Eastplats fears ongoing market conditions
Posted: Tue, 31 Mar 2009
[miningmx.com] -- Platinum group metals producer Eastern Platinum has posted full year net earnings of $16.4m after 2007’s loss of $26.8m despite selling PGMs below cost price in the fourth quarter of 2008.The average delivered basket price per PGM ounce was $550 in the fourth quarter, a decrease of 54% compared to $1,193 in the third quarter. The operating cash costs net of by-product (chrome) credits was $578 per ounce for the fourth quarter. “Because of the sharp decline in PGM prices in Q4 2008, concentrate deliveries made prior to Q4 2008 were settled in Q4 2008 at much lower prices than those in effect on the dates of the deliveries,” Eastplats said in a management’s discussion and analysis of its full year financial results for the year ended 31 December 2008 on Tuesday.
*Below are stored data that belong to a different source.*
DFT results

SnY₅S₄ (space group I4/m) by MACE-MPA-0 (machine-learned potential) → lowest optical phonon at the zone centre (negative if imaginary) 67.64 cm⁻¹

Simulation summary

Calculations on CuPt-ordered In0.5Ga0.5P with ensemble Monte Carlo (on r²SCAN's valleys corrected by HSE06) yield an electron ⟨v⟩ over the first 50 nm travelled at F = 100 kV/cm of 4.13 10⁷ cm/s and an electron drift velocity vd at E = 100 kV/cm of 1.11 10⁷ cm/s.
Calculations on ScIn3S6 [R3] with ensemble Monte Carlo (on r²SCAN's valleys corrected by HSE06) yield an electron ⟨v⟩ over the first 50 nm travelled at F = 100 kV/cm of 0.79 10⁷ cm/s and an electron drift velocity vd at E = 100 kV/cm of 0.82 10⁷ cm/s.
Calculations on CuZnGaSe3 [Cm] with ensemble Monte Carlo (on r²SCAN's valleys corrected by HSE06) yield an electron ⟨v⟩ over the first 50 nm travelled at F = 100 kV/cm of 4.11 10⁷ cm/s and an electron drift velocity vd at E = 100 kV/cm of 0.90 10⁷ cm/s.
Calculations on GaGeS3 [P-31m] with ensemble Monte Carlo (on r²SCAN's valleys corrected by HSE06) yield an electron ⟨v⟩ over the first 50 nm travelled at F = 100 kV/cm of 1.89 10⁷ cm/s and an electron drift velocity vd at E = 100 kV/cm of 1.04 10⁷ cm/s.
Calculations on AgZn2GaSe4 [I-42m] (bands: hse06, direction: fastest, kelvin: 300, field: 100, length: 50, height: 0.9) with ensemble Monte Carlo (on r²SCAN's valleys corrected by HSE06, with an input set by hand) (remark: with an input chosen by hand) yield an electron ⟨v⟩ over the first 50 nm travelled at F = 100 kV/cm of 3.73 10⁷ cm/s and an electron drift mobility in the field direction from Monte Carlo simulation of 1100 cm² V⁻¹ s⁻¹.
Calculations on K2Zn3SnP4 [C222] (bands: hse06, direction: fastest, kelvin: 300, field: 100, length: 50) with ensemble Monte Carlo (on r²SCAN's valleys corrected by HSE06) (remark: with imaginary phonons left out, with couplings borrowed from higher states) yield an electron ⟨v⟩ over the first 50 nm travelled at F = 100 kV/cm of 1.35 10⁷ cm/s and an electron drift mobility in the field direction from Monte Carlo simulation of 190 cm² V⁻¹ s⁻¹.
With ensemble Monte Carlo (on r²SCAN's valleys corrected by HSE06), we obtain for MgCd2Se2S [Cmc21] an electron ⟨v⟩ over the first 50 nm travelled at F = 100 kV/cm of 2.33 10⁷ cm/s and an electron drift velocity vd at E = 100 kV/cm of 1.33 10⁷ cm/s.
With ensemble Monte Carlo (on r²SCAN's valleys corrected by HSE06), we obtain for GaSiO3 [P-31m] an electron ⟨v⟩ over the first 50 nm travelled at F = 100 kV/cm of 1.07 10⁷ cm/s and an electron drift velocity vd at E = 100 kV/cm of 1.13 10⁷ cm/s.
With ensemble Monte Carlo (on r²SCAN's valleys corrected by HSE06), we obtain for Ag2CdGeS4 [I-4] (bands: hse06, direction: fastest, kelvin: 300, field: 100, length: 50) an electron ⟨v⟩ over the first 50 nm travelled at F = 100 kV/cm of 2.48 10⁷ cm/s and an electron drift mobility in the field direction from Monte Carlo simulation of 580 cm² V⁻¹ s⁻¹.
Calculations on ordered Cd0.25Zn0.75S [P-43m] with ensemble Monte Carlo (on r²SCAN's valleys corrected by HSE06) yield an electron ⟨v⟩ over the first 50 nm travelled at F = 100 kV/cm of 2.14 10⁷ cm/s and an electron drift velocity vd at E = 100 kV/cm of 1.62 10⁷ cm/s.
Calculations on GaAlS3 [Cc] (bands: hse06, direction: fastest, kelvin: 300, field: 100, length: 50, height: 0.35) with ensemble Monte Carlo (on r²SCAN's valleys corrected by HSE06, with an input set by hand) (remark: with an input chosen by hand) yield an electron ⟨v⟩ over the first 50 nm travelled at F = 100 kV/cm of 1.13 10⁷ cm/s and an electron drift mobility in the field direction from Monte Carlo simulation of 180 cm² V⁻¹ s⁻¹.
Calculations on KLi2As [Pmmn] (bands: hse06, direction: fastest, kelvin: 300, field: 100, length: 50, screening: 0.128) with ensemble Monte Carlo (on r²SCAN's valleys corrected by HSE06, with an input set by hand) (remark: with an input chosen by hand) yield an electron ⟨v⟩ over the first 50 nm travelled at F = 100 kV/cm of 1.10 10⁷ cm/s and an electron drift mobility in the field direction from Monte Carlo simulation of 130 cm² V⁻¹ s⁻¹.
With ensemble Monte Carlo (on r²SCAN's valleys corrected by HSE06), we obtain for NaAlS2 [I-42d] an electron ⟨v⟩ over the first 50 nm travelled at F = 100 kV/cm of 0.90 10⁷ cm/s and an electron drift velocity vd at E = 100 kV/cm of 0.94 10⁷ cm/s.
With ensemble Monte Carlo (on r²SCAN's valleys corrected by HSE06), we obtain for ordered ZnTe0.2Se0.8 [I-4m2] an electron ⟨v⟩ over the first 50 nm travelled at F = 100 kV/cm of 3.47 10⁷ cm/s and an electron drift velocity vd at E = 100 kV/cm of 0.79 10⁷ cm/s.
Calculations on MgZn7Se8 [F-43m] with ensemble Monte Carlo (on r²SCAN's valleys corrected by HSE06) yield an electron ⟨v⟩ over the first 50 nm travelled at F = 100 kV/cm of 3.19 10⁷ cm/s and an electron drift velocity vd at E = 100 kV/cm of 1.01 10⁷ cm/s.
Calculations on BaYCuSe3 [Cmcm] (bands: hse06, direction: fastest, kelvin: 300, field: 100, length: 50, mass: 0.4) with ensemble Monte Carlo (on r²SCAN's valleys corrected by HSE06, with an input set by hand) (remark: with an input chosen by hand) yield an electron ⟨v⟩ over the first 50 nm travelled at F = 100 kV/cm of 0.50 10⁷ cm/s and an electron drift mobility in the field direction from Monte Carlo simulation of 53 cm² V⁻¹ s⁻¹.
Calculations on CuZn2AlSe4 [I-42m] with ensemble Monte Carlo (on r²SCAN's valleys corrected by HSE06) yield an electron ⟨v⟩ over the first 50 nm travelled at F = 100 kV/cm of 3.28 10⁷ cm/s and an electron drift velocity vd at E = 100 kV/cm of 0.92 10⁷ cm/s.
Calculations on MgZnS2 [P-4m2] with ensemble Monte Carlo (on r²SCAN's valleys corrected by HSE06) yield an electron ⟨v⟩ over the first 50 nm travelled at F = 100 kV/cm of 1.59 10⁷ cm/s and an electron drift velocity vd at E = 100 kV/cm of 1.76 10⁷ cm/s.
With ensemble Monte Carlo (on r²SCAN's valleys corrected by HSE06), we obtain for Zn3BeSe4 [I-42m] (bands: hse06, direction: fastest, kelvin: 300, field: 100, length: 50) an electron ⟨v⟩ over the first 50 nm travelled at F = 100 kV/cm of 2.85 10⁷ cm/s and an electron drift mobility in the field direction from Monte Carlo simulation of 670 cm² V⁻¹ s⁻¹.
With ensemble Monte Carlo (on r²SCAN's valleys corrected by HSE06), we obtain for Mg2CdZn2Se5 [Imm2] an electron ⟨v⟩ over the first 50 nm travelled at F = 100 kV/cm of 2.73 10⁷ cm/s and an electron drift velocity vd at E = 100 kV/cm of 1.22 10⁷ cm/s.
With ensemble Monte Carlo (on r²SCAN's valleys corrected by HSE06), we obtain for kesterite Ag2ZnGeS4 [I-4] an electron ⟨v⟩ over the first 50 nm travelled at F = 100 kV/cm of 2.35 10⁷ cm/s and an electron drift velocity vd at E = 100 kV/cm of 1.22 10⁷ cm/s.
With ensemble Monte Carlo (on r²SCAN's valleys corrected by HSE06, with an input set by hand), we obtain for HgBeS2 [I-42d] (bands: hse06, direction: fastest, kelvin: 300, field: 100, length: 50, alpha: 0.34) (remark: with an input chosen by hand) an electron ⟨v⟩ over the first 50 nm travelled at F = 100 kV/cm of 1.73 10⁷ cm/s and an electron drift mobility in the field direction from Monte Carlo simulation of 240 cm² V⁻¹ s⁻¹.
Calculations on CsLaZnTe3 [Cmcm] with ensemble Monte Carlo (on r²SCAN's valleys corrected by HSE06) (remark: with couplings borrowed from higher states) yield an electron ⟨v⟩ over the first 50 nm travelled at F = 100 kV/cm of 0.69 10⁷ cm/s and an electron drift velocity vd at E = 100 kV/cm of 0.64 10⁷ cm/s.
With ensemble Monte Carlo (on r²SCAN's valleys corrected by HSE06), we obtain for BaCuScSe3 [Cmcm] an electron ⟨v⟩ over the first 50 nm travelled at F = 100 kV/cm of 0.73 10⁷ cm/s and an electron drift velocity vd at E = 100 kV/cm of 0.77 10⁷ cm/s.
With ensemble Monte Carlo (on r²SCAN's valleys corrected by HSE06), we obtain for AgCdInS3 [Cm] an electron ⟨v⟩ over the first 50 nm travelled at F = 100 kV/cm of 2.99 10⁷ cm/s and an electron drift velocity vd at E = 100 kV/cm of 1.32 10⁷ cm/s.
Calculations on MgHgSe2 [P-4m2] (bands: hse06, direction: fastest, kelvin: 300, field: 100, length: 50, screening: 0.037) with ensemble Monte Carlo (on r²SCAN's valleys corrected by HSE06, with an input set by hand) (remark: with an input chosen by hand) yield an electron ⟨v⟩ over the first 50 nm travelled at F = 100 kV/cm of 3.85 10⁷ cm/s and an electron drift mobility in the field direction from Monte Carlo simulation of 1100 cm² V⁻¹ s⁻¹.
With ensemble Monte Carlo (on r²SCAN's valleys corrected by HSE06), we obtain for YAlSe3 [Cmcm] (bands: hse06, direction: fastest, kelvin: 300, field: 100, length: 50) an electron ⟨v⟩ over the first 50 nm travelled at F = 100 kV/cm of 1.01 10⁷ cm/s and an electron drift mobility in the field direction from Monte Carlo simulation of 150 cm² V⁻¹ s⁻¹.
Calculations on ordered ZnSn0.5Si0.5N2 [Pmn21] with ensemble Monte Carlo (on r²SCAN's valleys corrected by HSE06) yield an electron ⟨v⟩ over the first 50 nm travelled at F = 100 kV/cm of 1.98 10⁷ cm/s and an electron drift velocity vd at E = 100 kV/cm of 2.16 10⁷ cm/s.
With ensemble Monte Carlo (on r²SCAN's valleys corrected by HSE06, with an input set by hand), we obtain for CuHg2AlS4 [I-4] (bands: hse06, direction: fastest, kelvin: 300, field: 100, length: 50, alpha: 0.63) (remark: with an input chosen by hand) an electron ⟨v⟩ over the first 50 nm travelled at F = 100 kV/cm of 3.28 10⁷ cm/s and an electron drift mobility in the field direction from Monte Carlo simulation of 620 cm² V⁻¹ s⁻¹.
With ensemble Monte Carlo (on r²SCAN's valleys corrected by HSE06), we obtain for wurtzite-stannite Cu2CdSiS4 an electron ⟨v⟩ over the first 50 nm travelled at F = 100 kV/cm of 2.25 10⁷ cm/s and an electron drift velocity vd at E = 100 kV/cm of 1.29 10⁷ cm/s.
With ensemble Monte Carlo (on r²SCAN's valleys corrected by HSE06), we obtain for CuCdAlS3 [Cm] an electron ⟨v⟩ over the first 50 nm travelled at F = 100 kV/cm of 2.14 10⁷ cm/s and an electron drift velocity vd at E = 100 kV/cm of 1.52 10⁷ cm/s.
With ensemble Monte Carlo (on r²SCAN's valleys corrected by HSE06, with an input set by hand), we obtain for InSiO3 [P-31m] (bands: hse06, direction: fastest, kelvin: 300, field: 100, length: 50, height: 1.7) (remark: with an input chosen by hand) an electron ⟨v⟩ over the first 50 nm travelled at F = 100 kV/cm of 1.21 10⁷ cm/s and an electron drift mobility in the field direction from Monte Carlo simulation of 220 cm² V⁻¹ s⁻¹.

If current market conditions persist for an extended time and PGM prices remain at present levels or lower, the cash flow from its Crocodile River mine (CRM) will be insufficient to advance its development projects, the company said. In the last few months, declining PGM prices and negative market sentiment have lead to Eastplats’ market capitalisation dropping below its book value as at 31 December 2008. “If market volatility and uncertainty continue or worsen, the value of the company’s common shares could continue to be adversely affected, making accessibility to public financing even more difficult,” Eastplats said. The company had no long-term debt at 31 December 2008 and expects to resume generating positive cash flows in the first half of 2009. Eastplats is South Africa's sixth-largest platinum group metals (PGM) producer with assets on the western and eastern limbs of the Bushveld Complex. The company’s primary operating asset is an 87.5% interest in Barplats Investments, whose main assets are the PGM producing CRM and the non-producing Kennedy’s Vale project. Eastplats also has a 75.5% interest in Mareesburg Platinum JV and a 93.4% in Spitzkop PGM Project.